Work item :: In the text below on the life and teachings of the Buddha, at what age does Gautama become a Buddha?

Source text ::
===

At the age of twenty-nine, Prince Siddhartha, one night, taking a parting look at his beautiful wife and infant son asleep in their bedchamber, setout on his search for truth— truth that can show the mankind a way out from their sufferings. In the beginning of this journey, he sat at the feet of sages learning their systems of escape from the selfhood by entering “the sphere of neither-perception-nor-non-perception” through mystic trances. This didn’t, however, help him attain enlightenment. 

He then turned to a monkish life of self-denial. But the resulting emaciation did not help him anyway to reach the truth. It, of course, helped him realize: “Inward calm cannot be maintained unless physical strength is constantly and intelligently replenished.” 

He then turning to his normal diet, walked toward the roots of a fig tree and sitting under it cross-legged, meditated for enlightenment. Seeing the real nature of world and realizing how greed, delusion, and ignorance are producing evil and preventing one from getting off the wheel of rebirth, Gautama, finally, at the age of thirty-five, had become a Buddha (past participle of Sanskrit word, buddh – to awaken or to know). He becomes a messiah—preaching the middle way of Enlightenment to his five ascetic monks, that ultimately became the very doctrine of Buddhism. It consists of the Holy Eightfold path and the Four Holy Truths.

Holy Eightfold Path
  • Right views
  • Right intention
  • Right speech
  • Right conduct
  • Right livelihood
  • Right effort
  • Right mindfulness
  • Right concentration

The Four Holy truths

  • First, that all existence—birth,  decay, sickness and death— is suffering
  • Second, that all suffering and rebirth are caused by man’s selfish craving
  • Third, that Nirvana, freedom from suffering, comes from the cessation of all craving
  • Fourth, that the stopping of all ill and craving comes only from following the Holy Eightfold Path.   
These truisms seem so simple to read but too difficult to practice—the only path for their practice is, perhaps, to read the doctrine of Buddhism by night and meditate on its practice during awake.

===

Information shown ::
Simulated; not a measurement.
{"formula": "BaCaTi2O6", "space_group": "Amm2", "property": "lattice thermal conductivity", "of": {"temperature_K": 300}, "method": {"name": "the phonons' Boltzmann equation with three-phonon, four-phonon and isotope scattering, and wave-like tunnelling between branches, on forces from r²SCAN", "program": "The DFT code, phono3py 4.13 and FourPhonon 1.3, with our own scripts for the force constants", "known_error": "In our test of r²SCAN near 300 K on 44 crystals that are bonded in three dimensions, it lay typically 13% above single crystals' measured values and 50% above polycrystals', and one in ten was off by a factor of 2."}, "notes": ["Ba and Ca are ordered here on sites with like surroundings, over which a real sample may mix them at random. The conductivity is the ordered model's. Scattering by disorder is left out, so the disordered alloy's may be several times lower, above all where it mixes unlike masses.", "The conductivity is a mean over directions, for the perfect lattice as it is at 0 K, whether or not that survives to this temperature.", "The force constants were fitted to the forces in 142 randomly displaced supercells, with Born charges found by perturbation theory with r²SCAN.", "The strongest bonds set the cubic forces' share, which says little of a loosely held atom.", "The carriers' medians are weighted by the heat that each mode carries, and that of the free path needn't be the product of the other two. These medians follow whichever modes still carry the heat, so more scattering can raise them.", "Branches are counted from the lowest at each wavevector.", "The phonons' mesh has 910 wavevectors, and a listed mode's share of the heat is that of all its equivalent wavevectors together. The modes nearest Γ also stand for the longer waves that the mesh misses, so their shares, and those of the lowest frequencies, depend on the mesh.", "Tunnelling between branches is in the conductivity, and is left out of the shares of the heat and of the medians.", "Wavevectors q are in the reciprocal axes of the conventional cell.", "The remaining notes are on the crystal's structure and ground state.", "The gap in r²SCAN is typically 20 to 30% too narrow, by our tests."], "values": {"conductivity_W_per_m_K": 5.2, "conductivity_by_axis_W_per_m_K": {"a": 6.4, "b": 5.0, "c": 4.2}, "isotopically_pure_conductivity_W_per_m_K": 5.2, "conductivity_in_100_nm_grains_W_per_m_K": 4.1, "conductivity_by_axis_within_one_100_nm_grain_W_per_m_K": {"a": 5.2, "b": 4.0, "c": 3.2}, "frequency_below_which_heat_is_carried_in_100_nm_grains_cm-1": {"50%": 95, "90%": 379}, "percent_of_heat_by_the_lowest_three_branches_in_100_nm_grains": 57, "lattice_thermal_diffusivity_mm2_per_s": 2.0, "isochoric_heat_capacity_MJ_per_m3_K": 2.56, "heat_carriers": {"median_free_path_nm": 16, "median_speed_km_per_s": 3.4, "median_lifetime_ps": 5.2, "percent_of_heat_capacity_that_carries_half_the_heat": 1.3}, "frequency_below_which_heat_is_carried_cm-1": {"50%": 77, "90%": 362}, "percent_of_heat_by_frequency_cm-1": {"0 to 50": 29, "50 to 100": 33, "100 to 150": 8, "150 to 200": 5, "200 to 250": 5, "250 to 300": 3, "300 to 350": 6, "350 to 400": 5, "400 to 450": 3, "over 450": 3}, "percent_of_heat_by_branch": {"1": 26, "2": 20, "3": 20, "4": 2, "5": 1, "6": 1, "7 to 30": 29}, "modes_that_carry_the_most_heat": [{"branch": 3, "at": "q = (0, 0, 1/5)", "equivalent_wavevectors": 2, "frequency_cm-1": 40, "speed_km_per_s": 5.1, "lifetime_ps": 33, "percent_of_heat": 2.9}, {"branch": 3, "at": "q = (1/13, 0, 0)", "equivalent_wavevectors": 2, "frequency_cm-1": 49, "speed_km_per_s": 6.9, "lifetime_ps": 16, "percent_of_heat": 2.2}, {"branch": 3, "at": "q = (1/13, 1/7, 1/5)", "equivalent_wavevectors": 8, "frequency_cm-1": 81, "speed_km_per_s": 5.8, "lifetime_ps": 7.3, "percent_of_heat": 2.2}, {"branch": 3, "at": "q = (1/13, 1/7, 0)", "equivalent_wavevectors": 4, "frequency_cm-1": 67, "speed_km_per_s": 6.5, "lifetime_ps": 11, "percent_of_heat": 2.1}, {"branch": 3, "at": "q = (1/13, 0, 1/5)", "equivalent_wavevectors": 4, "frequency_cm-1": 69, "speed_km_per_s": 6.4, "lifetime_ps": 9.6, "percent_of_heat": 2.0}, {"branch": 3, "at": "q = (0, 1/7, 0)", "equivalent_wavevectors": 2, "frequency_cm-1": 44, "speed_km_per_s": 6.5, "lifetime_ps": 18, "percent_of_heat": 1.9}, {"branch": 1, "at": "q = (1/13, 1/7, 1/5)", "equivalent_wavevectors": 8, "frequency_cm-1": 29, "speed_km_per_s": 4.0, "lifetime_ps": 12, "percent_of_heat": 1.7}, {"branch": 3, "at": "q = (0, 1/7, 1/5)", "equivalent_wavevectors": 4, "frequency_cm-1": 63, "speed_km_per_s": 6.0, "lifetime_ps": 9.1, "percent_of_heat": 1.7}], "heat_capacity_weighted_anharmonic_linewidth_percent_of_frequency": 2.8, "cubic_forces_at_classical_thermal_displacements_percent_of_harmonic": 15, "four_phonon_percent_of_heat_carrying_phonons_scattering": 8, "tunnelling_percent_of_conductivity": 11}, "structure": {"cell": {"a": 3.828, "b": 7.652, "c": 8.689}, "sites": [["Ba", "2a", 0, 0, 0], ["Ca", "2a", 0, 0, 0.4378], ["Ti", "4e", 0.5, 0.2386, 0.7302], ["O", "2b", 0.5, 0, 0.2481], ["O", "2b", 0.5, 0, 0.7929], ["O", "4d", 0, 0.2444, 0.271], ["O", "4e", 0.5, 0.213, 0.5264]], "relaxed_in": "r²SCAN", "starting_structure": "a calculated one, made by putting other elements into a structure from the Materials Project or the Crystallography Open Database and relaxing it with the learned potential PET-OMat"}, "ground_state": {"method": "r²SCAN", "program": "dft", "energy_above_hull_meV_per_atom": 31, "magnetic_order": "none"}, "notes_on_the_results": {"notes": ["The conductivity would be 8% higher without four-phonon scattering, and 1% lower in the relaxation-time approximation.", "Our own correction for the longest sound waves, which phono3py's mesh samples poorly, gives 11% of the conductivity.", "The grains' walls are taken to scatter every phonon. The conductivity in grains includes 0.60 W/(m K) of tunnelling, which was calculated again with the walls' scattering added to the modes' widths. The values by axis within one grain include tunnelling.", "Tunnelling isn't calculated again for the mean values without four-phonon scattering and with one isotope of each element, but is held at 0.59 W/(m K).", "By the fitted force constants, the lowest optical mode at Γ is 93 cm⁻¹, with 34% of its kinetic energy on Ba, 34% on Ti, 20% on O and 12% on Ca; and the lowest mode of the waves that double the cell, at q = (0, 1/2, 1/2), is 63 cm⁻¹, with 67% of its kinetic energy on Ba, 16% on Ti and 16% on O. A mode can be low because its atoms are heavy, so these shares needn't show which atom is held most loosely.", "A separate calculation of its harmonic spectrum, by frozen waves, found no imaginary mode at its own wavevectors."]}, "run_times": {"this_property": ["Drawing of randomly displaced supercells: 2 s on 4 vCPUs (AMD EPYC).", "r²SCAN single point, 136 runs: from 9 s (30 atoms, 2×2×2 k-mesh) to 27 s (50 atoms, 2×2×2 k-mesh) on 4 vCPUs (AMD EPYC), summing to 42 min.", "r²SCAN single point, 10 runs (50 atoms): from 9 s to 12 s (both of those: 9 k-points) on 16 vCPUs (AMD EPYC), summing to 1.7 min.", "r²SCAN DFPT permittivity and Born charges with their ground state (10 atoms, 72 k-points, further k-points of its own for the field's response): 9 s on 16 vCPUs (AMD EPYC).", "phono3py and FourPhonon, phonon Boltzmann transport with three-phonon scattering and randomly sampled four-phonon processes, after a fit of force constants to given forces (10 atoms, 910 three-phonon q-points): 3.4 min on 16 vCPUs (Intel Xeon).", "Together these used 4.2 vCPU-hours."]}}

===

Answer section :: Thirty-five.